A 2.0kg physics book is dropped from the roof of a skyscraper 240.1 m high. While the book is falling to the ground, a horizontal wind exerts a constant force of 11 N on it. Ignore air resistance.

a. How far from the building is the book when it hits the ground?
b. How long does it take the book to hit the ground?
c. What is the speed of the book when it hits the ground?

Homework Equations

a_y=-g=-9.8m/s^2
a_x=force of the wind/m

The Attempt at a Solution

Using the second formula,

11N/2kg=5.5 m/s^2

I would like some advice as to what to do now.

 

[a.k]

Ok, I figured out some more info. on this problem.

For part b,

t=sqrt(2y/ay)

2*-240.1

sqrt(49)

t=7 secs

 

[Doc Al]

Ok, I figured out some more info. on this problem.

For part b,

t=sqrt(2y/ay)

2*-240.1

sqrt(49)

t=7 secs

Good. Now use the horizontal acceleration you calculated to solve part a.

 

[a.k]

So part a,

x=1/2axt^2

1/2(5.5)(7)^2
269.5/2
x=134.75 m

Im not sure if using "x" is correct. It is suppose to show horizontal accel, so ax?

 

[Doc Al]

So part a,

x=1/2axt^2

1/2(5.5)(7)^2
269.5/2
x=134.75 m

Good.

Im not sure if using "x" is correct. It is suppose to show horizontal accel, so ax?

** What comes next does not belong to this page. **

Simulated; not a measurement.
{"formula": "MgGa2SnAs4", "space_group": "I-42m", "property": "point defect", "of": {"defect": "Mg vacancy"}, "method": {"name": "HSE06 supercell at one k-point, with the atoms held where r²SCAN+rVV10 left them after a search in PBEsol, and corrected for its size", "program": "VASP 6.6.1, with our DFT code for the band gap and the permittivities, and pydefect 0.10.1 for the correction", "known_error": "This sort of defect wasn't checked systematically, but donors' levels deeper than 0.1 eV were 0.3 eV from measured ones on average, and anion vacancies' 0.5 eV."}, "notes": ["Charges from +4 to −2 were calculated, in a supercell of 48 atoms whose images lie 10.9 Å apart. There, at one mean-value k-point, away from Γ, VASP relaxed 26 defect structures with PBEsol, and then, with r²SCAN+rVV10, the best at each charge that the defect held. A relaxation stops, often at its first step in the second functional, once it is predicted to gain under 4 meV more in the first or 8 meV in the second, and that gain is counted. One that runs out of steps may have up to 50 meV left. The size correction (after Kumagai and Oba) uses a static permittivity of 13.2 to 13.4 by axis.", "At a charge of 0 or above, the vacancy's holes can bond the anions around it in many ways. So further starting structures brought those anions together, or moved one towards the empty site. The most promising new structures, if any, were also relaxed in r²SCAN+rVV10, and count where it finds them clearly lower. A still lower one isn't ruled out.", "The remaining notes are on the crystal's structure and ground state.", "With spin–orbit coupling a gap in r²SCAN+rVV10 is usually too narrow, so it needn't be nearer the real one than the gap without."], "caution": "Some of these results are doubtful; see the notes after them.", "structure": {"cell": {"a": 5.819, "c": 11.735}, "sites": [["Mg", "2a", 0, 0, 0], ["Ga", "4d", 0, 0.5, 0.25], ["Sn", "2b", 0, 0, 0.5], ["As", "8i", 0.2471, 0.2471, 0.1333]], "relaxed_in": "r²SCAN+rVV10", "starting_structure": "a calculated one from the Alexandria database"}, "values": {"host_band_gap_eV": 1.17}, "ground_state": {"method": "r²SCAN+rVV10", "program": "our DFT code", "energy_above_hull_meV_per_atom": 24, "magnetic_order": "none"}, "notes_on_the_results": {"notes": ["VASP then ran HSE06 on six of the defect's structures and on the perfect cell, with the atoms held. Those are the states that were stable in r²SCAN or might become so, and the hybrid hasn't tested any other charge. The valence-band top is the perfect cell's highest level, moved by r²SCAN's step from its k-point to the true top, and the gap of 1.2 eV is HSE06's by our DFT code. These values leave out spin–orbit coupling, which narrows the ground state's gap by 0.10 eV.", "The study in r²SCAN has these doubts. The closed shell at a charge of 0 came out unstable beside a stable open one, from whose structure it wasn't started. So a lower form or spin of it may have been missed, and its energy and levels aren't settled. That charge may be the lowest in mid-gap, so the energy there isn't settled. The hybrid ran only on its structures, so a level beside a charge of 0 isn't settled here either.", "As the Fermi level rises through the gap, the defect's charge seems to go from +2 to −1, then −2. (+2/−1) isn't settled, and came out 0.45 eV above the valence-band top and 0.72 eV below the conduction-band bottom. It takes more than one electron at once (negative U), and there the charge +1 lies 0.39 eV higher and 0 lies 0.35 eV higher. (−1/−2) lies 0.56 eV above the valence-band top and 0.61 eV below the conduction-band bottom.", "Counting from the valence-band top, the study from r²SCAN+rVV10's energies, in the same gap, has (+2/−1) at 0.32 eV; (−1/−2) at 0.34 eV. Not all of that study's levels are settled.", "At a charge of −2, its 4 nearest As (at first 2.57 Å away) move about 0.3 Å inwards. At a charge of −1, with one unpaired electron and 57% of the atoms' spin on two As, its 4 nearest As (at first 2.57 Å away) move about 0.25 Å inwards. At a charge of +2, one As atom nearby moves 2.3 Å, into the empty site, and then has 3 As at 2.51 to 2.61 Å.", "At a charge of +2 it has in effect become As on Mg's site beside a vacancy of As. No barrier to that change was calculated, so a plain vacancy may persist, with other levels. Only the nearest neighbours are listed, so longer bonds may be left out.", "The remaining notes are on the crystal's structure and ground state.", "At its size, the gap in r²SCAN+rVV10 is typically 20 to 40% too narrow, by our tests, and can be under half the real one."]}, "run_times": {"this_property": ["Our DFT code, r²SCAN single point, 2 runs (8 atoms): 5 s (75 k-points) and 13 s (200 k-points) on 4 vCPUs (Intel Xeon).", "Our DFT code, r²SCAN single point with band energies, 3 runs (8 atoms): from 6 s (5×5×5 k-mesh, bands at 4 k-points) to 12 s (147 k-points, bands at 70 k-points) on 4 vCPUs, summing to 28 s.", "Our DFT code, HSE06 single point with band energies (8 atoms, 75 k-points, bands at 1 k-point): 58 s on 16 vCPUs (Intel Xeon).", "Our DFT code, r²SCAN DFPT Γ-point phonons, permittivity and Born charges with their ground state (8 atoms, 147 k-points, further k-points of its own for the field's response): 62 s on 16 vCPUs (AMD EPYC).", "pydefect, finite-size charge corrections, 31 runs: 2 to 3 s each on 4 vCPUs (Intel Xeon), summing to 77 s.", "Its runs, timed or not, include those on the perfect crystal, and the semilocal search for the defect's structures."]}}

Calling the horizontal component of acceleration a_x is fine.

 

[a.k]

Ok I am working on part c and ax is actually 5.5 m/s^2. I am confusing myself.

 

[Doc Al]

Ok I am working on part c and ax is actually 5.5 m/s^2. I am confusing myself.

Find the vertical and horizontal components of the velocity when it hits the ground.

 

[a.k]

Vy=ayt
Vx=axt

Vy=-68.6 m/s
Vx=38.5 m/s

V=sqrt(38.5^2+-68.6^2)
sqrt(6188.21)
V=78.67 m/s

 

[Doc Al]

Good job!